I’m glad so many people went and voted! More people getting involved is good for democracy.
We still use paper ballots, to provide a checkable and not easily falsifyable result. It takes more time to count, in front of any interested spectators.
But it avoids the kinds of mistakes I’m hearing about some of the Texas voting machines today, which if one chose to vote straight Democrat ticket and then clicked on Next to change some individuals, would automatically change Beto O’Rourke to Ted Cruz… Voters had to be really alert to check back before pressing Vote. It apparently depends on the kind of machine, and the exact sequence in which one pressed the buttons; but it was a known fault of those machines and neither corrected nor were voters warned to be aware of the possibility and check back before pressing Vote.
Or in one place I heard of, many people voted before the polling station officials figured out the machines weren’t plugged in and so not recording the votes. A paper ballot and red pencil avoids many problems and doubts later, even if handcounting is more work…
Oh and BCS, the elected AGs I referred to were the state attorneys general, who from what I read decide policy about whether poor people can be put in jail for months while awaiting trial for minor offences that normally would get one a fine (or two days in jail or so), because they can’t pay the standard bail, if judges set bail without taking the person’s financial circumstances into account. That’ll cost them their job and the roof over their head, which doesn’t improve their chances of paying whatever got them in court the first time… it starts a vicious circle that it’s very hard to get out of, if one has limited financial reserves in one’s support group (family or friends).
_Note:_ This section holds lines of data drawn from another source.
Simulation summary

compound; symmetry; case; method; remark; result
Y5SiSe5(100); C2/m; 6.1 Å thick layer; DFT (PBEsol); -; surface energy per unit area 1.34 J/m^2
Ti3AlN2; P63/mmc; Bi substituting for Ti (6-fold site), 1 in 24; hybrid DFT (HSE06); -; DOS near E_F (about ±0.4 eV) 0.372 states/eV per atom
K2Li4LuScSb4; C2/m; -; MS1; doubtful: it includes the strain energy of another functional's geometry; ΔE_mix vs. P-3m1 KLi2LuSb2 and P-3m1 KLi2ScSb2 1.722 meV/atom
MoI3; Pmmn; neutral Mo antisite on the I site (site 2 of 4), 32-site supercell; DFT (r2SCAN); -; "total magnetization of the cell 1 μB; maximum spin magnetic moment on a single atom 2.223 μB"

VNbO4 (P-4m2), at 6 GPa by SCAN -> density of states within about 0.2 eV of the Fermi level 0.041 states/eV per atom, spin polarisation near the Fermi level 67.06 %, largest spin moment on one atom 1.817 μB
AlGaLi₂O₄ (C2/m, #12), biaxially strained by +3% in the (001) plane by DFT-LDA -> theoretical smallest direct gap 4.965 eV
InAgI₂, 2D sheet, -1.6% uniaxial strain along the shortest lattice vector by MACE-MPA-0 (machine-learned potential) -> energy relative to the unstrained cell 0.485 meV/atom, uniaxial stress, positive in tension -0.191 N/m
Sn₃MoS₈ (R3̄m, #166), biaxially strained by -1.2% in the (112̄0) plane by GGA-PBE -> volume 23.7 Å³/atom
InGaO3 (Cm), +2% uniaxial strain along [010] by GGA-PBE -> mean electron mass 0.17 m_e
SnMg₂GeO₆ (R3, #146), +2.25% [0001]/[112̄0] shear strain by GGA-PBE -> theoretical smallest direct gap 3.113 eV
GeSi₂ (Imm2, #44) by r²SCAN (remark: without LO-TO splitting) -> top optical phonon 486 cm-1
Bi₂Sb₂P₃I₃ (Cm, #8) by PBE+D3(BJ) -> density of states within about 0.2 eV of the Fermi level 0.328 states/eV per atom
TiZrSiGe (Pm, #6), uniaxial strain ∥ [010]: +1.6%, transverse dimensions constant by r²SCAN -> density of states within about 0.4 eV of the Fermi level 0.377 states/eV per atom
WTiGe (P6̄2m, #189), biaxially strained by +0.5% in the (112̄0) plane by MACE-MPA-0 (machine-learned potential) -> energy relative to the unstrained cell 0.685 meV/atom, mean in-plane stress, positive in tension 1.377 GPa
gallium arsenide (GaAs), biaxially strained by -1.6% in the (001) plane by HSE06@PBE -> theoretical smallest direct gap 0.961 eV; vs expt.: unstrained GaAs (sphalerite, F-43m): band gap 1.43 eV (at Γ)
aluminum monoxycarbide (Al₂CO) (P6̄m2, #187), under 9 GPa by r²SCAN (remark: without LO-TO splitting) -> top optical phonon 822 cm-1
SnGeO₄ (Pmn2₁, #31) by rigid-ion Morse (force field) -> volume 10.6 Å³/atom
CaMoSe2Cl (I-4m2) by DFT-LDA -> density of states within about 0.2 eV of the Fermi level 0.558 states/eV per atom
MgGeO₂ (C2/m, #12) by rev-vdW-DF2 -> mean distance from the Mg site to its 4 nearest neighbours 2.124 Å
SnGeSi2O8 (Imm2), +1% biaxial strain in the (010) plane by rigid-ion Morse (force field) -> volume 9.7 Å³/atom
A freestanding sheet of ScAgP2S6 (space group P-31c, No. 163) (1 monolayer) was studied in PBE+D3(BJ), where its energy of cleavage equals 0.33 J m-2.

Within TPSS, a (100)-oriented surface of Cd2ZnSe3 (space group I-4m2, No. 119) (8.5 Å slab) (remark: doubtful: it includes the strain energy of another functional's geometry) is found to have a surface formation energy of 0.26 J m-2.

A neutral V_Cu center in ScCu2N2I (space group P-6m2, No. 187) (24-atom supercell, elemental reference states) was studied in LAK (remark: doubtful: it includes the strain energy of another functional's geometry), where its formation energy E_f equals 0.91 eV.

A neutral V_Sb center (site 1 of 2) in Ga3AsSb2 (space group P3m1, No. 156) (calculated in a cell of 24 atoms) was studied in rVV10 (remark: doubtful), where its DOS within ~0.4 eV of EF equals 0.175 states/eV per atom.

{"compound": "ScAgTe2", "space_group": "P3m1", "method": "r2SCAN+rVV10", "density [g cm⁻³]": 5.89, "E_coh [eV atom⁻¹]": 3.98}
{"compound": "AlLiAsCl7", "space_group": "P63mc", "method": "HSE06", "calculated lowest direct bandgap [eV]": 4.73}
{"compound": "BiAgRb2Cl6", "space_group": "Fm-3m", "method": "r2SCAN+rVV10", "net spin moment [μB per atom]": 0.0}
{"compound": "MoVNaO6", "space_group": "Cm", "method": "r²SCAN", "net spin moment [μB per atom]": 0.0}
{"compound": "CdBaOS", "space_group": "P63mc", "method": "HSE06", "calculated lowest direct bandgap [eV]": 3.03}
{"compound": "MnNiTeO6", "space_group": "P42nm", "method": "r²SCAN", "volume per atom [A^3/atom]": 10}
{"compound": "Bi2BaO6", "space_group": "P-31m", "method": "r2SCANh", "calculated band gap [eV]": 2.8, "measured": "optical gap 2.6 eV (diffuse reflectance)"}
{"compound": "Ba(OH)2·H2O", "space_group": "Pmc21", "method": "GGA-PBE", "ΔEf [eV atom⁻¹]": -1.5, "measured": "Ba(OH)2(H2O) (phase not stated): formation enthalpy -299 kcal/mol (298 K)"}
{"compound": "TiSe2O6", "space_group": "P21/c", "method": "r²SCAN", "volume per atom [A^3/atom]": 14, "measured": "volume 13.75 Å³/atom (diffraction)"}
{"compound": "NaTaWO6", "space_group": "Ima2", "method": "r²SCAN", "B0 [GPa]": 96}
{"compound": "Cu2LaSrO4", "space_group": "I-42m", "method": "GGA-PBE", "density [g cm⁻³]": 6.34, "formation energy ΔEcp relative to the most competing phases [meV per atom]": 76, "E_coh [eV atom⁻¹]": 5.11, "DOS at the Fermi level [per eV per atom]": 0.17}
{"compound": "Hg3Te2Br2", "space_group": "I213", "method": "HSE06", "calculated band gap [eV]": 2.5, "measured": "band gap 2.5 eV"}
{"compound": "VAgCl6", "space_group": "P42/m", "method": "r2SCAN+rVV10", "volume per atom [A^3/atom]": 23}
{"compound": "Be2ScCN", "space_group": "P3m1", "method": "r2SCAN+rVV10", "density [g cm⁻³]": 3.42, "formation energy ΔEcp relative to the most competing phases [meV per atom]": 88, "E_coh [eV atom⁻¹]": 5.89}
{"compound": "ZnEuSiS4", "space_group": "Ama2", "method": "GGA-PBE", "largest atomic magnetic moment [Bohr magnetons]": 6.84, "μ_0M_s [T]": 0.51, "lowest energy among non-FM spin configurations, referenced to FM [meV per magnetic atom]": 0.0}
{"compound": "Cr3O8", "space_group": "P21/c", "method": "r²SCAN", "net spin moment [μB per atom]": 0.0}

Calculated properties

orthorhombic Hf3Nb2WN6 (space group No. 65), at 10 gigapascals; PET-MAD-S 1.6 (machine-learned potential); mean atomic volume: 11 Å^3/atom
Cu3HgC (space group Pm-3m), -2.4% biaxial strain in the (001) plane; DFT (r2SCAN); N(E) within ~0.2 eV of E_F: 0.278 states/eV per atom
AuP, sheet; HSEsol; theoretical band gap: 0.0 eV
GaBNP (space group P-6m2), -1.2% biaxial strain in the (0001) plane; PBE+D4; theoretical band gap: 0.2 eV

DFT results

At the DFT (r2SCAN) level, interstitial O in a stack with an a-Al2O3 dielectric and Mo(110) top and bottom electrodes (electrode side of interface 1, 3.3 Å from the interface, 8.9×10¹³ /cm²) (remark: one site in one model) shows a length of the O atom's shortest bond, to Mo of 1.97 Å and a Bader charge of the O atom of -1.29 e.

Computed values

LiRuGa2 (Fm-3m, cubic) / SevenNet-l3i5 (machine-learned potential) / ΔE_f -0.36 eV atom⁻¹
NiAuSn6Bi2 (C2) / r²SCAN+rVV10 / ΔE_f 0.01 eV atom⁻¹
Na4Br3Cl (Pm-3m, cubic) / GGA-PBEsol / ΔE_f -1.71 eV atom⁻¹
HfWO5 (Pmma, orthorhombic) / GGA-PBEsol / ΔE_f -2.72 eV atom⁻¹
Al2AsSb (P3m1) / PBE+D3(BJ) / ΔE_f -0.22 eV atom⁻¹
In5PAsSb3 (R3m, rhombohedral) / PET-MAD-S 1.6 (machine-learned potential) / ΔE_f -0.25 eV atom⁻¹
CsCl-type NiSi / GGA-PBE / ΔE_f -0.26 eV atom⁻¹ [experiment: NiSi (Pnma): formation enthalpy -20.6 kcal/mol, or -0.447 eV/atom (298 K)]
NbMoSSe3 (P3m1, trigonal) / r²SCAN (remark: doubtful: it includes the strain energy of another functional's geometry) / ΔE_f -0.88 eV atom⁻¹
Simulation summary

## ScBi₂SbTe₆, substitutional cadmium impurity at the bismuth site (site 2 of 2) in a sheet, 1-in-4 replacement
PBEsol results
a: 4.114 Å
length of lattice vector b: 7.429 Å
vertical distance between the top and bottom atoms: 7.483 Å
average distance from the dopant site to its 6 nearest neighbors: 3.066 Å
relative variation of the area per atom: -2.854 %

## ordered Ge₀.₁₈₇₅Si₀.₈₁₂₅ in Cm, substitutional indium impurity at the silicon site (site 6 of 13), 1-in-26 replacement
PBE results
a: 25.79 Å
length of lattice vector b: 3.913 Å
cell length c: 6.808 Å
average distance from the dopant site to its 4 nearest neighbors: 2.554 Å
volumetric strain based on volume per atom: 1.888 %

## ordered Ge₀.₇₅Si₀.₂₅ in P3m1, substitutional carbon impurity at the silicon site (site 1 of 2), 1-in-8 replacement
PBE results
a: 3.975 Å
cell length c: 13.01 Å
average distance from the dopant site to its 4 nearest neighbors: 2.156 Å
volumetric strain based on volume per atom: -2.952 %

## B1 SrO
PBEsol results
a: 5.133 Å
ρ: 5.089 g cm⁻³
mean NN distance: 2.566 Å
shortest interatomic distance: 2.566 Å
experimental value: a = 5.16 Å (rocksalt, 298 K), density = 5.1 g/cm³ (cubic, 298 K)

## DyAlO₃ in R-3c
PBEsol results
a: 5.259 Å
cell length c: 12.62 Å
ρ: 7.827 g cm⁻³
mean NN distance: 1.958 Å
average nearest-neighbor distance around Dy (CN = 3): 2.250 Å
experimental value: DyAlO3 (perovskite, Pnma): density = 7.702 g/cm³ (from unit-cell volume)

## cubic K₂SiF₆ in Fm-3m, substitutional cesium impurity at the potassium site, 1-in-8 replacement
r2SCAN results
a: 8.154 Å
average distance from the dopant site to its 12 nearest neighbors: 3.015 Å

## ordered Cd₀.₂₅Zn₀.₇₅O in Pm, substitutional aluminum impurity at the zinc site (site 2 of 3), 1 in every 12, with -1.5% equibiaxial strain parallel to (001) in the ordered crystal's frame
PBE results
a: 5.370 Å
length of lattice vector b: 3.305 Å
cell length c: 5.943 Å
average distance from the dopant site to its 4 nearest neighbors: 1.803 Å
volumetric strain based on volume per atom: -0.173 %

## MgCdF4 in Cmmm, O substituting for F (4-fold site), under +1.5% of biaxial strain in the (010) plane ({110} on the underlying tetragonal axes), 6.25% O
PBEsol results
a: 6.948 Å
length of lattice vector b: 7.060 Å
cell length c: 3.290 Å
average distance from the dopant site to its 4 nearest neighbors: 2.247 Å
volumetric strain based on volume per atom: 0.171 %

## H4MnO2Cl2 in C2/m, Se substituting for Cl, 1 in 8
r2SCAN results
remark: not the ground state
a: 7.353 Å
length of lattice vector b: 8.686 Å
cell length c: 3.681 Å
average distance from the dopant site to its 2 nearest neighbors: 2.239 Å
volumetric strain based on volume per atom: -0.012 %

## CdInAlO4 in R3m, Ag substituting for Cd, 1 in 4
PBE results
a: 3.339 Å
cell length c: 27.54 Å
average distance from the dopant site to its 4 nearest neighbors: 2.203 Å
volumetric strain based on volume per atom: -0.389 %

## ordered Hf₀.₅Zr₀.₅N in P-6m2, substitutional selenium impurity at the nitrogen site, with 5.56% selenium
PBEsol results
a: 3.175 Å
cell length c: 5.494 Å
average distance from the dopant site to its 6 nearest neighbors: 2.464 Å
volumetric strain based on volume per atom: 3.664 %

## ordered AlAs₀.₇₅P₀.₂₅ in P-43m
r2SCAN results
a: 5.625 Å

crystal  space group  case  theory  remark  result
Ruddlesden-Popper Ba2SnO4  I4/mmm  (001) surface  G0W0 from r2SCAN, with the vacuum from r2SCAN  -  ionisation energy by G0W0 5.17 eV; electron affinity by G0W0 0.36 eV
strontianite (strontium carbonate)  Pnma, #62  (210)-oriented surface  r2SCAN  -  surface energy 0.55 J/m2
Ba3Hf2O7  I4/mmm, #139  -  HSE06 with spin-orbit coupling where it matters, at 300 K  -  density-of-states mass of the electrons in HSE06 1.06 mₑ
Ge2Ru2Tb (001) surface  I4/mmm, #139  -  RPA, on RPBE's structures  -  adsorption energy of H in the RPA 0.17 eV
ZrBeB  P63/mmc  (11-24) surface  r2SCAN  -  work function 3.93 eV
BeCu2SnTe4 (102) surface  I-42m, #121  -  r2SCAN+rVV10  -  work function 5.24 eV
Ga2Ru  Fddd, #70  -  HSE06  -  calculated least direct gap 1.52 eV
Zr4CoAg  P4/mmm  -  r2SCAN  the magnetic order is undecided  largest atomic moment 1.54 μB; magnetisation 0.00 T; size of the spin polarisation at Fermi level 0.00 %; lead of parallel spins over the best other order -3 meV per magnetic atom
Dy5GeSe4  I4/m  -  r2SCAN+rVV10  -  elongation of the equilibrium shape 1; flatness of the equilibrium shape 1; mean surface energy of the equilibrium shape 0.86 J/m²; formation energy of a 5 nm particle -1.767 eV per atom; sphericity of the equilibrium shape 0.83; share of the equilibrium shape on {001} 34.7 %
Ag2GeSTe2  Cmc2_1, #36  -  HSE06+D3  -  calculated least direct gap 1.10 eV; calculated band gap with spin-orbit coupling 0.80 eV; density 6.00 g/cm³; energy above competing phases 84 meV/atom
Ag2CdSiTe4  I-4, #82  neutral Te-site vacancy  r2SCAN+rVV10  -  change of the net moment by a vacancy 0.00 μB
HfLa2O5  Pnma, #62  start: r²SCAN  G0W0 from r2SCAN  -  least direct gap by G0W0 from r2SCAN 6.15 eV; excess of the least direct gap over the band gap by G0W0 from r2SCAN 0.06 eV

Computed values

bcc Fe (Im-3m), neutral vacancy (VFe), 32-atom cell, chemical potentials of the pure elements
functional: r²SCAN
defect formation enthalpy ΔHf: 1.98 eV
lab value: Fe (α, Im-3m): vacancy formation energy = 1.6 eV (paramagnetic)

scheelite HfGeO4, neutral Ge antisite on the Hf site (GeHf), 24-atom cell, chemical potentials of the pure elements
functional: SevenNet-l3i5 (machine-learned potential)
defect formation enthalpy ΔHf: 8.11 eV

ordered Zr0.75Ti0.25O2 (I-42m), neutral native O interstitial (O_i), 24-atom cell, chemical potentials of the pure elements
functional: r²SCAN
remark: doubtful: it includes the strain energy of another functional's geometry
defect formation enthalpy ΔHf: 1.99 eV

stannite Cu2CoSiS4, neutral Si vacancy (VSi), 32-atom cell, chemical potentials of the pure elements
functional: PET-OMat-S (machine-learned potential)
remark: not the ground state
defect formation enthalpy ΔHf: 2.68 eV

Calculated properties

MS-PBEl run on Ba1 Hf1 Se3 (I4/mcm) finished: hole mass (harmonic mean over directions) = 0.284 m_e
vdW-DF3-opt1 run on Ba2 Hg1 Mo1 O6 (Fm3̄m) (remark: doubtful) finished: hole mass (harmonic mean over directions) = 0.560 m_e
DFT (r2SCAN) run on Au1 In1 Mg2 S4 (I4̄2m), +1% isotropic strain within the (001) plane finished: hole mass (harmonic mean over directions) = 0.574 m_e, energy relative to the unstrained cell = 0.736 meV/atom, mean in-plane stress, positive in tension = 0.524 GPa
DFT-PBEsol run on Al1 Cu2 Sc1 Se4 (Aem2) (remark: doubtful: the gap is so narrow that the bands may be inverted) finished: hole mass (harmonic mean over directions) = 0.667 m_e
r2SCAN+D3(BJ) run on C₁₀H₃Br₂Cl₂IN₂ (P1) (remark: doubtful) finished: hole mass (harmonic mean over directions) = 8.810 m_e
DFT (r2SCAN) run on Bi1 Nb1 O4 (Cmc2₁), +0.75% isotropic strain within the (001) plane finished: hole mass (harmonic mean over directions) = 1.430 m_e, energy relative to the unstrained cell = 1.035 meV/atom, mean in-plane stress, positive in tension = 1.876 GPa
DFT (r2SCAN) run on Cd1 Ge1 In2 P4 (I4̄2m) finished: hole mass (harmonic mean over directions) = 0.201 m_e
DFT (r2SCAN) run on ordered Mg₀.₂₅Cd₀.₂₅Zn₀.₅O (R3m), +2% isotropic strain within the (112̄0) plane finished: hole mass (harmonic mean over directions) = 0.719 m_e, energy relative to the unstrained cell = 6.672 meV/atom, mean in-plane stress, positive in tension = 4.289 GPa
optPBE-vdW run on Lu1 O4 Ta1 (Cmc2₁) finished: hole mass (harmonic mean over directions) = 1.883 m_e
MVS run on Mn2 Se4 Sn1 (I4̄2m) (remark: doubtful) finished: hole mass (harmonic mean over directions) = 2.243 m_e
r2SCAN+D4 run on Cd1 Li4 N2 (C2/m), -2.4% isotropic strain within the (0001) plane finished: hole mass (harmonic mean over directions) = 1.200 m_e, median energy of the optical transitions = 3.868 eV, energy relative to the unstrained cell = 6.230 meV/atom, mean in-plane stress, positive in tension = -3.973 GPa
r2SCAN+D3(BJ) run on COTe (R3m), -1% uniaxial strain along [11-20] (remark: doubtful) finished: hole mass (harmonic mean over directions) = 1.489 m_e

Formula, Space group, Theory, Computed E_gap [eV], lab value
ZnMg3Se4, Pmn21, r2SCAN+rVV10, 2.96, -
FeMoTa6, I4/mmm, r2SCAN, 0.00, -
BaGa2GeSe6 (BGGSe), P1, HSE06, 2.88, "BaGa2GeSe6 (trigonal, R3): band gap 2.22 eV"
Bi3TaO8, Pc, HSE06, 2.40, -
ZnLaPO, R-3m, HSE06, 1.99, "ZnLaPO (phase not stated): optical gap 1.7 eV (direct allowed; weak absorption tail below 3 eV, assigned with bulk data and calculations, optical absorption)"
PaRb4O5, I4, TASK, 0.00, -
Cu2ZnGeSe2S2, C2, HSE06, 1.28, "Cu2ZnGeSe2S2 (alloy, I-4): band gap 1.69 eV (film, external quantum efficiency edge)"
Y2Ge2O7 (yttrium pyrogermanate), P-1, HSE06, 5.15, -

First-principles data

At the r2SCAN + one-dimensional multiphonon theory with HSE06 coupling level, O-site Te in m-HfO2 (O site surrounded by 4 Hf atoms averaging 2.20 Å away, m_tot(q = +3) = 1 μB, m_tot(q = +2) = 0 μB, q = +2 not in its ground-state configuration) (remark: it has rearranged away from the named sites; one charge is never the lowest (negative U); the host also self-traps holes; the repulsion is overstated; such values missed their lab check badly, and real capture can be far faster) shows a σp (direct multiphonon, 300 K, q = +2) of 2.6e-22 cm².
When LiYInP$_2$ (Pmmm) is calculated with PET-OMAD-S (machine-learned potential), the arithmetic mean of the Voigt and Reuss shear moduli is 30.25 GPa, the VRH Young's modulus is 78.52 GPa, the Voigt-Reuss-Hill Poisson ratio ν$_{VRH}$ is 0.298, the isotropic aggregate V$_P$ is 4.647 km/s, the aggregate shear-wave velocity V$_S$ is 2.494 km/s and the θ$_D$^el is 312.8 K.
When BN (Fm-3m) is calculated with r²SCAN+rVV10, the computed bandgap energy is 1.34 eV. In the lab, BN (hexagonal (h-BN), P63/mmc) shows a band gap of 5.8 eV (reflection).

First-principles data

| crystal | symmetry | case | theory | remark | net magnetic moment μ [μ_B/atom] |
|---|---|---|---|---|---|
| orthorhombic V-Ni compound V₂Ni₃ | Cmcm, no. 63 | (001) surface, d_slab = 8.2 Å | DFT (r2SCAN) | doubtful | 0.47 |
| tetragonal Sr₂Cu₂CoO₂S₂ | I4/mmm, no. 139 | (100) surface, d_slab = 5.7 Å | DFT (r2SCAN) | - | 0.32 |
| monoclinic Fe-Ni compound Fe₃Ni₈ | C2/m, no. 12 | - | DFT (r2SCAN) | - | 1.30 |
| cubic AgCo₄MnSe₈ (silver cobalt manganese selenide) | F4̄3m, no. 216 | - | hybrid DFT (HSE06) | - | 0.29 |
SnSi2O6 (space group C222), +3% biaxial strain in the (001) plane by PBEsol => unit cell dimension a 5.397 Å, b-axis length 9.829 Å, unit cell dimension c 5.637 Å, crystal density 3.008 g/cm^3, ⟨d_NN⟩ 1.667 Å, distance from oxygen to the closest atom in its first coordination shell 1.634 Å
Na11Ag3Fe2O9 (space group P3) by PBE+U => unit cell dimension a 6.633 Å, unit cell dimension c 11.44 Å
orthorhombic InGa2AlSb4 (space group Pmm2), -1.5% uniaxial strain along [100] by r²SCAN => unit cell dimension a 4.350 Å, b-axis length 4.422 Å, unit cell dimension c 12.59 Å, crystal density 5.270 g/cm^3, ⟨d_NN⟩ 2.679 Å, distance from indium to the closest atom in its first coordination shell 2.795 Å
HfZr3Se8 (space group P-4m2), at 0.5 GPa by LDA => unit cell dimension a 4.541 Å, unit cell dimension c 13.10 Å, crystal density 6.663 g/cm^3, ⟨d_NN⟩ 2.645 Å, distance from hafnium to the closest atom in its first coordination shell 2.637 Å, longest Hf bond length in the first coordination shell 2.967 Å
Mg3ZnSi2O8 (space group R-3m) by PBE => unit cell dimension a 5.803 Å, unit cell dimension c 14.04 Å, crystal density 3.924 g/cm^3, ⟨d_NN⟩ 1.797 Å, distance from silicon to the closest atom in its first coordination shell 1.678 Å, longest Si bond length in the first coordination shell 1.680 Å
monoclinic Sn2GeSi3N8 (space group Pm), -2.4% uniaxial strain along [001] by r²SCAN => unit cell dimension a 7.909 Å, b-axis length 3.101 Å, unit cell dimension c 7.766 Å, crystal density 4.908 g/cm^3, ⟨d_NN⟩ 1.805 Å, distance from nitrogen to the closest atom in its first coordination shell 1.725 Å
permingeatite (Cu3SbSe4), +3% biaxial strain in the (001) plane by PBEsol => unit cell dimension a 5.801 Å, unit cell dimension c 10.73 Å, crystal density 5.780 g/cm^3, ⟨d_NN⟩ 2.424 Å, distance from selenium to the closest atom in its first coordination shell 2.393 Å, longest Se bond length in the first coordination shell 2.642 Å [experiment: unstrained Cu3SbSe4 (I-42m): a = 5.654 Å; unstrained Cu3SbSe4 (stannite type, I-42m): density 5.77 g/cm³ (298 K)]
Sn2SiGeO8 (space group Cmmm) by PBEsol => unit cell dimension a 6.361 Å, b-axis length 6.488 Å, unit cell dimension c 6.013 Å, crystal density 6.238 g/cm^3, ⟨d_NN⟩ 1.864 Å, distance from silicon to the closest atom in its first coordination shell 1.788 Å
Calculated properties

compound	symmetry	case	experiment	method	result
MoSSe	Pm	-	-	r2SCAN+D3(BJ)	hole eff. mass (directional harmonic avg.) 0.818 m_e
orthorhombic ZnGeN2	-	-1% uniaxial strain along [001]	unstrained ZnGeN2 (Pna21): volume = 11.40 Å³/atom (diffraction)	r2SCAN meta-GGA	volume per atom 11.3 Å^3/atom
SrCaTe4	P4/nbm, No. 125	-0.8% uniaxial strain along [110]	-	r2SCAN meta-GGA	energy difference ΔE with respect to the unstrained lattice 0.677 meV per atom; uniaxial stress σ (positive in tension) -0.782 GPa
AgZnBi	Cmcm	-	-	rev-vdW-DF2	volume per atom 22.4 Å^3/atom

Simulation summary

## RaGa2Br6, sheet
HSE06 hybrid DFT results
E_vac − E_CBM: 2.96 eV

First-principles data

crystal & symmetry & functional & result \\
\hline
Ba₃FeN₃ & P6₃/m, hexagonal & r2SCAN & volume per atom 22.6 A^3/atom \\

I read a long piece about the difference one new AG was making, but I forgot where, and then I saw John Olivers piece about them, which is why I mentioned them specifically.
Yes — state attorneys general and local judges (or district, county, etc.) can vary what the bail amount is, or the jail time, considerably, and this can be steep and harsh for poor / working class folks and middle class, or it can be light. It seems to depend somewhat on the judge’s temperament, as well as ideology or a given person’s record, or perhaps perceived attitude. In other words, although the ideal is all right, the actual results can vary considerably, and can be sometimes still very harsh or not so fair for some people, or potentially for classes of people, such as poor working people, street people, or minorities, or people with minor offenses. I’ve seen some discussion, but not the article you mentioned. Our system has room in many places, judicial and legislative and executive, for improvement. Our American democracy isn’t perfect.
I like that other countries have voting choices like, “none of the above,” or rated priorities for first, second, third choice for a candidate, for instance. I could see that as being very useful when I know enough to make an informed choice, and at least a check-and-balance when I don’t know much (or anything) about some candidate and yet have to choose.